If you do not know about the current assets and current liability, then you can read the post containing part 1 of the liquidity ratio, whose link we have given, please read now
First of all, you have to go to the https://www.moneycotrol.com website, after that you will have to search by entering the name of the company and you will have to click on the option of financial data upwards. you will get an option of a balance sheet as soon as you click. On which you can find current assets and current liability by clicking.
Now you know the working capital ratio, Let’s dive into a quick example. So you can understand clearly how to find this capital ratio.
Let’s consider a hypothetical example, which gives you an idea of how the working capital ratio can provide meaningful example information in your investment analysis.
1– If you are considering Company BHEL as a potential investment, one of the many pieces of information you examine is the liquidity position of the company.
When we check the balance sheet of the company, we get the data of current assets and current liabilities.
- Current assets = 32,711.18
- Current liabilities = 22,676.84
When we plug the relevant data into the above formula, we get the working capital ratio of the BHEL company.
Working capital ratio = 32711.18 / 22676.84 = 1.44 or 144%
2. We take an an live example of Infosys date- 01/08/2020
- Current assets = 54,576.00
- Current liabilities = 20,856.00
When we plug the relevant data into the above formula, we get this capital ratio of the XYZ company.

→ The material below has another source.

edges, and count from that functional's own valence-band top with no correction for the cell's charge, so they aren't transition levels. The nearest atoms needn't all be bonded.", "host_band_edges_on_r²SCAN's_structure_with_the_mean_potentials_aligned": {"r²SCAN": {"valence_band_top_eV": 0.0, "conduction_band_bottom_eV": 2.61}, "HSE06": {"valence_band_top_eV": -0.48, "conduction_band_bottom_eV": 2.66}}, "host_static_permittivity_in_r²SCAN_principal_values": [9.8, 9.8, 10.4], "r²SCAN": {"moments_and_shares": "within VASP's atomic spheres", "nearest_atoms_of_the_replaced_atom_Å": {"Si": [1.89, 1.89, 1.89, 1.89]}, "by_charge": {"+4": {"nearest_atoms_Å": {"Si": [2.33, 2.35, 2.76, 2.76, 2.85, 2.85], "C": [2.36, 2.36, 2.66, 2.66]}, "guest_off_its_site_Å": 1.05, "largest_move_of_a_host_atom_Å": 1.2, "the_cell's_moment_μB": 0, "highest_filled_orbital": {"eV": 0.04, "percent_on_the_guest": 46}, "lowest_empty_orbital": {"eV": 1.07, "percent_on_the_guest": 43}}, "+3": {"nearest_atoms_Å": {"Si": [2.34, 2.35, 2.67, 2.69, 2.84, 2.87], "C": [2.38, 2.41, 2.65, 2.69]}, "guest_off_its_site_Å": 1.01, "largest_move_of_a_host_atom_Å": 1.17, "the_cell's_moment_μB": 1, "moment_on_the_guest_μB": 0.28, "highest_filled_orbital": {"eV": 0.55, "percent_on_the_guest": 40}, "lowest_empty_orbital": {"eV": 1.48, "percent_on_the_guest": 42}}, "+2": {"nearest_atoms_Å": {"Si": [2.34, 2.36, 2.52, 2.64, 2.81], "C": [2.36, 2.55, 2.59, 2.85]}, "guest_off_its_site_Å": 0.96, "largest_move_of_a_host_atom_Å": 1.14, "the_cell's_moment_μB": 0, "highest_filled_orbital": {"eV": 1.0, "percent_on_the_guest": 44}, "lowest_empty_orbital": {"eV": 2.35, "percent_on_the_guest": 57}}, "+1": {"nearest_atoms_Å": {"C": [2.33, 2.62, 2.62, 2.83, 2.83], "Si": [2.35, 2.37, 2.38, 2.66, 2.86, 2.86]}, "guest_off_its_site_Å": 0.96, "largest_move_of_a_host_atom_Å": 1.12, "the_cell's_moment_μB": 1, "moment_on_the_guest_μB": 0.47, "highest_filled_orbital": {"eV": 1.39, "percent_on_the_guest": 68}, "lowest_empty_orbital": {"eV": 2.34, "percent_on_the_guest": 57}}, "0": {"nearest_atoms_Å": {"Si": [2.3, 2.32, 2.33, 2.7, 2.83, 2.86, 2.86], "C": [2.4, 2.4, 2.43]}, "guest_off_its_site_Å": 0.96, "largest_move_of_a_host_atom_Å": 0.56, "the_cell's_moment_μB": 0, "highest_filled_orbital": {"eV": 1.31, "percent_on_the_guest": 45}, "lowest_empty_orbital": {"eV": 2.88, "percent_on_the_guest": 3}}, "-1": {"nearest_atoms_Å": {"C": [2.3, 2.58, 2.6, 2.83, 2.87], "Si": [2.35, 2.37, 2.37, 2.64, 2.83, 2.84]}, "guest_off_its_site_Å": 0.98, "largest_move_of_a_host_atom_Å": 1.11, "the_cell's_moment_μB": 1, "moment_on_the_guest_μB": 0.43, "highest_filled_orbital": {"eV": 1.96, "percent_on_the_guest": 30}, "lowest_empty_orbital": {"eV": 2.66, "percent_on_the_guest": 60}}}}, "HSE06": {"moments_and_shares": "Hirshfeld's and Voronoi's, in our DFT code", "nearest_atoms_of_the_replaced_atom_Å": {"Si": [1.89, 1.89, 1.89, 1.89]}, "by_charge": {"+4": {"nearest_atoms_Å": {"C": [2.34, 2.35, 2.63, 2.63], "Si": [2.35, 2.35, 2.77, 2.77, 2.83, 2.82]}, "guest_off_its_site_Å": 1.07, "largest_move_of_a_host_atom_Å": 1.2, "the_cell's_moment_μB": 0, "highest_filled_orbital": {"eV": 0.12, "percent_on_the_guest": 28}, "lowest_empty_orbital": {"eV": 1.79, "percent_on_the_guest": 28}}, "+3": {"nearest_atoms_Å": {"Si": [2.34, 2.35, 2.67, 2.69, 2.83, 2.85], "C": [2.37, 2.39, 2.62, 2.64]}, "guest_off_its_site_Å": 1.03, "largest_move_of_a_host_atom_Å": 1.17, "the_cell's_moment_μB": 1, "moment_on_the_guest_μB": 0.34, "highest_filled_orbital": {"eV": 0.68, "percent_on_the_guest": 26}, "lowest_empty_orbital": {"eV": 2.06, "percent_on_the_guest": 25}}, "+2": {"nearest_atoms_Å": {"Si": [2.32, 2.37, 2.51, 2.63, 2.81], "C": [2.36, 2.55, 2.58, 2.83]}, "guest_off_its_site_Å": 0.95, "largest_move_of_a_host_atom_Å": 1.14, "the_cell's_moment_μB": 0, "highest_filled_orbital": {"eV": 1.03, "percent_on_the_guest": 28}, "lowest_empty_orbital": {"eV": 2.98, "percent_on_the_guest": 25}}, "+1": {"nearest_atoms_Å": {"C": [2.31, 2.59, 2.59, 2.83, 2.83], "Si": [2.36, 2.37, 2.37, 2.66, 2.84, 2.85]}, "guest_off_its_site_Å": 0.97, "largest_move_of_a_host_atom_Å": 1.12, "the_cell's_moment_μB": 1, "moment_on_the_guest_μB": 0.48, "highest_filled_orbital": {"eV": 1.57, "percent_on_the_guest": 42}, "lowest_empty_orbital": {"eV": 2.96, "percent_on_the_guest": 25}}, "0": {"nearest_atoms_Å": {"Si": [2.31, 2.34, 2.34, 2.7, 2.82, 2.83, 2.83], "C": [2.38, 2.38, 2.4]}, "guest_off_its_site_Å": 0.99, "largest_move_of_a_host_atom_Å": 0.56, "the_cell's_moment_μB": 0, "highest_filled_orbital": {"eV": 1.49, "percent_on_the_guest": 25}, "lowest_empty_orbital": {"eV": 3.42, "percent_on_the_guest": 1}}, "-1": {"nearest_atoms_Å": {"C": [2.3, 2.59, 2.61, 2.81, 2.85], "Si": [2.35, 2.36, 2.37, 2.64, 2.84, 2.85]}, "guest_off_its_site_Å": 0.97, "largest_move_of_a_host_atom_Å": 1.12, "the_cell's_moment_μB": 1, "moment_on_the_guest_μB": 0.47, "highest_filled_orbital": {"eV": 2.11, "percent_on_the_guest": 16}, "lowest_empty_orbital": {"eV": 3.29, "percent_on_the_guest": 29}}}}, "DD-RSH-CAM": {"moments_and_shares": "Hirshfeld's and Voronoi's, in our DFT code", "nearest_atoms_of_the_replaced_atom_Å": {"Si": [1.89, 1.89, 1.89, 1.89]}, "by_charge": {"+4": {"nearest_atoms_Å": {"C": [2.34, 2.34, 2.63, 2.63], "Si": [2.35, 2.35, 2.77, 2.78, 2.82, 2.82]},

Working capital ratio = 54,576.00 / 20,856.00 = 2.61
As you can see above how the working capital ratio of BHEL company turned out to be 1.44, now we will try to know what it means.
- When the working capital ratio of a company is less than 1, it means that the company cannot meet its short-term liabilities even after selling its short assets. If we see companies of this type for the purpose of investment, then we should stay away from such companies
- When the working capital ratio of a company comes to 1, it means that the current assets that the company has, can only meet the short-term liabilities and the company does not have enough money to complete its day to day operations, we should stay away from such companies if we look at the prospect of investment
- If the working capital ratio of a company falls between 1.2 to 2, then such companies are considered to be in a very good position and This means that the company will meet its short-term liabilities as well as its day-to-day operations expenses. Such companies give us the opportunity to invest.
- If the working capital ratio of a company is more than 2, it means that the company can meet its short-term liabilities, but the company has so much money that it is not able to use it properly. And we should stay away from such companies.
As you saw in the above example, how we find out the working capital ratio of BHEL and Infosys company, now we will analyze both companies whether it would be right to invest in the companies or not.
- BHEL’s working capital ratio is 1.44, which is considered a good sign for a company and must be monitored to invest in companies of this type. Because even after completing the short-term liabilities of the company by selling its current assets, some extra money will be saved so that it can run its working operation properly.
- XYZ company’s working capital ratio is 2.66, which indicates that the company has more cash and is not utilizes properly.